_YOUR INSTRUCTIONS:_ Reproduce the lines from the one holding "elastic constant (C13): 70.9 GPa" to the end of the entries. Include both ends and change nothing.

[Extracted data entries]
_ _ _

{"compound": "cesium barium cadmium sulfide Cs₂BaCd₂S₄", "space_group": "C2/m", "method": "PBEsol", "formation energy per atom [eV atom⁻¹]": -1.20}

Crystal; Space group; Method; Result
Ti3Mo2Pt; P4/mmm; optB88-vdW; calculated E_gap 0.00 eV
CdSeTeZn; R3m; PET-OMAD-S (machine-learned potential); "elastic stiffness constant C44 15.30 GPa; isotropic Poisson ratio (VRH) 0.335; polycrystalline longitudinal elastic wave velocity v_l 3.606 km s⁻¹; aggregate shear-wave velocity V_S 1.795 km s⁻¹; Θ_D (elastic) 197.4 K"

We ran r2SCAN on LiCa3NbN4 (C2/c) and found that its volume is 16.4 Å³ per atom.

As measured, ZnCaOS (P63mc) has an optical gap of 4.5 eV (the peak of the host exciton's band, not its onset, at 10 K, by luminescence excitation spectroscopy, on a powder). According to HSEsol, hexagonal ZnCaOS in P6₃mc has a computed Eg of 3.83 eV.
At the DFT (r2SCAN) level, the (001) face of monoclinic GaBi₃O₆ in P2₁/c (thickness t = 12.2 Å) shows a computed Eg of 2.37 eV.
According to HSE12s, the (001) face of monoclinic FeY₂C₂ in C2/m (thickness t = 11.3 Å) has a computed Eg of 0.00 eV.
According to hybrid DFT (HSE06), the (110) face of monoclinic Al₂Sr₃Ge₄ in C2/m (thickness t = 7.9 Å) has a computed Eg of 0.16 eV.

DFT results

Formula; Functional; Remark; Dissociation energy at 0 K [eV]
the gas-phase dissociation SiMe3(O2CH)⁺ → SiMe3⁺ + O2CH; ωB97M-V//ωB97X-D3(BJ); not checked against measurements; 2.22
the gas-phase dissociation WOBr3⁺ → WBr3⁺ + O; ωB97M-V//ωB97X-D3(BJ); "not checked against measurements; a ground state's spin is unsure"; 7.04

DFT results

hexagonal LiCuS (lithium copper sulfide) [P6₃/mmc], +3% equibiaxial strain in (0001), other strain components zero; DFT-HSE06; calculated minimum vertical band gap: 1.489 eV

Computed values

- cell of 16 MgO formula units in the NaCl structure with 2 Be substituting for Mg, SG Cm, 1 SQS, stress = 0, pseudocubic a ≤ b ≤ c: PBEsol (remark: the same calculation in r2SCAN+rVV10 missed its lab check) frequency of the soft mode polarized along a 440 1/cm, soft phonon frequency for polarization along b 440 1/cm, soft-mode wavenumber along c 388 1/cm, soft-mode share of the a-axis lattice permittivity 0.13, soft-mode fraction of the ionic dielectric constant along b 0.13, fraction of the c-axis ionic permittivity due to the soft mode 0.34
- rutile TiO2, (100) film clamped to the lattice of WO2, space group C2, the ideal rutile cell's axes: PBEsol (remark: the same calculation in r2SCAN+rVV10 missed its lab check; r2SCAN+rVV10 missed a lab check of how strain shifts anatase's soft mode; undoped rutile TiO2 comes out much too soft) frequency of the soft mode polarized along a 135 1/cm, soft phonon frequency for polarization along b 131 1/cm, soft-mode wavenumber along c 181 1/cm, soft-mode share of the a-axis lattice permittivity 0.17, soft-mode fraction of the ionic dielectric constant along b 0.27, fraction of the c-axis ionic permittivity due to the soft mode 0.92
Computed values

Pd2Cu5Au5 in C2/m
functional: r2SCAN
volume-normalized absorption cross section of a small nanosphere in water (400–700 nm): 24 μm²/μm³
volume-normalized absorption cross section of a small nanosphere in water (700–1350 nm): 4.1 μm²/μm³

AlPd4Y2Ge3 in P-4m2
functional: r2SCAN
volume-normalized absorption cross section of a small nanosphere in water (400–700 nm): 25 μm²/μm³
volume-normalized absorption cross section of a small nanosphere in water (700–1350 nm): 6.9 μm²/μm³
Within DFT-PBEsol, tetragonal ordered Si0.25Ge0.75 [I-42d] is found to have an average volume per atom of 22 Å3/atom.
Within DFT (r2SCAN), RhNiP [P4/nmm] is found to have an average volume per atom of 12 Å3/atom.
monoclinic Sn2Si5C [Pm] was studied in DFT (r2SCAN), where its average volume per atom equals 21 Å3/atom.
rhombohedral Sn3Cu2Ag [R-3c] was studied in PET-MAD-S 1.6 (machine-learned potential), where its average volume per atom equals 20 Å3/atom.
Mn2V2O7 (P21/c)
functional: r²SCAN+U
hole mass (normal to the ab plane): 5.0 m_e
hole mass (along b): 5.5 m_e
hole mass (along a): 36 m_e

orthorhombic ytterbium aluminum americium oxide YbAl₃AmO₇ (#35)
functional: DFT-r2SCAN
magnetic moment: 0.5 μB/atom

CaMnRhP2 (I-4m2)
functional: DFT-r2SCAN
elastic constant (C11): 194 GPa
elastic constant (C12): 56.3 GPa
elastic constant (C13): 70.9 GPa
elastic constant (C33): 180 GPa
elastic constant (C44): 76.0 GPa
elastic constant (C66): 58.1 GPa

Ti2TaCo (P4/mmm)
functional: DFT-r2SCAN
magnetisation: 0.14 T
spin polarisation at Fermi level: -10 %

_ _ _

_WRITTEN SOLUTION:_
elastic constant (C13): 70.9 GPa
elastic constant (C33): 180 GPa
elastic constant (C44): 76.0 GPa
elastic constant (C66): 58.1 GPa

Ti2TaCo (P4/mmm)
functional: DFT-r2SCAN
magnetisation: 0.14 T
spin polarisation at Fermi level: -10 %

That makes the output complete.